Directions for this task: All that is needed is a count of the lines in this data that contain the word "crossed".

===== Extracted material =====

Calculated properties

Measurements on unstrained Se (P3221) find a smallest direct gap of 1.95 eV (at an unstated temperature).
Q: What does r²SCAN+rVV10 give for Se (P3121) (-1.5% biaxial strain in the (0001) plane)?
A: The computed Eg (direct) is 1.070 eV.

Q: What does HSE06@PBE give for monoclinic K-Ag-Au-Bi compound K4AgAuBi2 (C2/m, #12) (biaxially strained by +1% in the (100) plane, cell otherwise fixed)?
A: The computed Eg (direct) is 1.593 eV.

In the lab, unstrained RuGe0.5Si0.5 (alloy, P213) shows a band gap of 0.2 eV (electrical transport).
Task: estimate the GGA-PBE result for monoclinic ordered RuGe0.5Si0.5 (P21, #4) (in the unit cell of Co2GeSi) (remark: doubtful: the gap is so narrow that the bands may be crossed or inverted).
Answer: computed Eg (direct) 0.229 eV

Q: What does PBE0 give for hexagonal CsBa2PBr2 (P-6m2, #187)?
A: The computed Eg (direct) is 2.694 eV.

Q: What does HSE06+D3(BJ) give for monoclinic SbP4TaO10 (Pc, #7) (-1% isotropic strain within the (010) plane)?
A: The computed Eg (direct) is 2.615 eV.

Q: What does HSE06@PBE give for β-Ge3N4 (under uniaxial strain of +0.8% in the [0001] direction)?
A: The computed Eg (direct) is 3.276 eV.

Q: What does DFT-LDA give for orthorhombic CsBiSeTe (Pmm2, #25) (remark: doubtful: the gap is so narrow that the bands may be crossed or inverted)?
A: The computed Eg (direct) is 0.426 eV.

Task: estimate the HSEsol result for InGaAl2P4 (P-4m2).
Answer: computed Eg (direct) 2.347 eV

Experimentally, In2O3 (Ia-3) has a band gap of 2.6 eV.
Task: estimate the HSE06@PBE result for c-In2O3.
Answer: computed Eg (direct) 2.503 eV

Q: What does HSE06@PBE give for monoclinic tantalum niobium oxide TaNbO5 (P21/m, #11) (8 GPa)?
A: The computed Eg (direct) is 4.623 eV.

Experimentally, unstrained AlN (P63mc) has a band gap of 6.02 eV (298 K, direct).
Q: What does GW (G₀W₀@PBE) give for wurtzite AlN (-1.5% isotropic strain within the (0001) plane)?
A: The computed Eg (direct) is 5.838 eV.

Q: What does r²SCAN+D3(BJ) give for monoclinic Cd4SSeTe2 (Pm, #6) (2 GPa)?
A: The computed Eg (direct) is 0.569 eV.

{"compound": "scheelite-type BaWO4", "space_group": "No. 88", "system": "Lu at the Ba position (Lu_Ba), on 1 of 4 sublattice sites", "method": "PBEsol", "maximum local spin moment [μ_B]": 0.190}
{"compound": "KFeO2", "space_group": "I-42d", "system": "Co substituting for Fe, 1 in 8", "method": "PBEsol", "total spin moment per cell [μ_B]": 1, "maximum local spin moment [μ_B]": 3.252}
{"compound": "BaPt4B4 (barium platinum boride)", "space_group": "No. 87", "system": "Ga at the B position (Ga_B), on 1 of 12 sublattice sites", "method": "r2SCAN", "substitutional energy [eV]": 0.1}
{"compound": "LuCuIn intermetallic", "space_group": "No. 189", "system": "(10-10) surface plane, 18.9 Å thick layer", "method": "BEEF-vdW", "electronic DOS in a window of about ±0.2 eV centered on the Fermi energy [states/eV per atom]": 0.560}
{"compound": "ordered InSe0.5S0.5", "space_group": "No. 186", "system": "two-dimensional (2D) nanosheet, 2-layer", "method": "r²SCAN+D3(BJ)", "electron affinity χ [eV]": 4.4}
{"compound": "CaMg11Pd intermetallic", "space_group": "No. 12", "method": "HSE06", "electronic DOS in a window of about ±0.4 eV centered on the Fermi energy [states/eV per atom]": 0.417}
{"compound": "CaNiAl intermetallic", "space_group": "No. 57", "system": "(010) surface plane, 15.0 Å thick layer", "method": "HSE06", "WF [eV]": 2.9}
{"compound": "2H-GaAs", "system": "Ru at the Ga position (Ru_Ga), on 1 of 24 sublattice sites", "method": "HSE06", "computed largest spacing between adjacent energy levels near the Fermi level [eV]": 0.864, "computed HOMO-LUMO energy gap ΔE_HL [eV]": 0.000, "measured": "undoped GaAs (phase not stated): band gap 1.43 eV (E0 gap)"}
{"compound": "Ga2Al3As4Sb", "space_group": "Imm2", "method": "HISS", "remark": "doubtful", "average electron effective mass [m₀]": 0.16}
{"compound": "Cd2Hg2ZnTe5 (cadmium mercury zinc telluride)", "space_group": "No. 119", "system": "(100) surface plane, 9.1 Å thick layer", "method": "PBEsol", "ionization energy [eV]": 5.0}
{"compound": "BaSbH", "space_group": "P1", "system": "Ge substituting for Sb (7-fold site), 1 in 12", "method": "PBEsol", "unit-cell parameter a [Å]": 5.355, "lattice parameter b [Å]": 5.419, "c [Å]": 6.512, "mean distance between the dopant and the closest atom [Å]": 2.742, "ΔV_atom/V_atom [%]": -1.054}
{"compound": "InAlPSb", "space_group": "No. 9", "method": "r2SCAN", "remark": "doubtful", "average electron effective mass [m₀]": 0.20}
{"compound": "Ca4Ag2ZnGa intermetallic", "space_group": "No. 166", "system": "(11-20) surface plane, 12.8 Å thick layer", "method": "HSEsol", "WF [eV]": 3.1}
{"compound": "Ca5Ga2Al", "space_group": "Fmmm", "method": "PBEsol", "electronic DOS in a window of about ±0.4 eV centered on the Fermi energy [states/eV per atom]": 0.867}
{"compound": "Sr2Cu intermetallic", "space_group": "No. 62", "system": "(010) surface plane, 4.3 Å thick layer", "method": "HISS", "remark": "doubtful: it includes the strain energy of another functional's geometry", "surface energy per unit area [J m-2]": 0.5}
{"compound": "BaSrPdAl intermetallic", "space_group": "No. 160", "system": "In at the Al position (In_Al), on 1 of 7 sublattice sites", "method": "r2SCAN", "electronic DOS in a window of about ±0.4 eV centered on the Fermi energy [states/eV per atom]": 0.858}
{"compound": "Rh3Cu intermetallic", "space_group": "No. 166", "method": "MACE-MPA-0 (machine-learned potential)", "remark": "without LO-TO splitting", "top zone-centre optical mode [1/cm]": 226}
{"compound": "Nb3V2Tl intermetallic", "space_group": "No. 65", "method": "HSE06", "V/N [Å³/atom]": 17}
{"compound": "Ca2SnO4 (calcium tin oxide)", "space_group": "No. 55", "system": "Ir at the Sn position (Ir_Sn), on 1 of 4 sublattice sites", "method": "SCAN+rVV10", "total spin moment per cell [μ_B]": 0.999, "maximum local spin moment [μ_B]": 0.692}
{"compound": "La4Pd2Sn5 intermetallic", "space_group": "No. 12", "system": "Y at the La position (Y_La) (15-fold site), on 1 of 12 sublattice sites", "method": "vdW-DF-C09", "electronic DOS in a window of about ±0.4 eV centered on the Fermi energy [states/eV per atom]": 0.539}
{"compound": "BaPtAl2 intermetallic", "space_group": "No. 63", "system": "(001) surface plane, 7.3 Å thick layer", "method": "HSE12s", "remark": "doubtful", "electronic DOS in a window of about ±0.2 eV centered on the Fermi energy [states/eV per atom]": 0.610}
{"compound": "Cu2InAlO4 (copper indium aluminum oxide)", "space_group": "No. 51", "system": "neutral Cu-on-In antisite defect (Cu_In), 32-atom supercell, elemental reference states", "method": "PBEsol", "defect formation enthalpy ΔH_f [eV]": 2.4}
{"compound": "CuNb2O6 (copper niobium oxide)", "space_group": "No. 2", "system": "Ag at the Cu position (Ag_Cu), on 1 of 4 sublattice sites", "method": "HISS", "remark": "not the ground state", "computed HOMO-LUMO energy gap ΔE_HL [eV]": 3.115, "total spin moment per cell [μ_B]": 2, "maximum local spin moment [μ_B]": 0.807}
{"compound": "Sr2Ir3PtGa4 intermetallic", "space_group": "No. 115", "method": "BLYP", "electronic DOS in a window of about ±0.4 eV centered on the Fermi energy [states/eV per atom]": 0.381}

=====

Result for this task: 2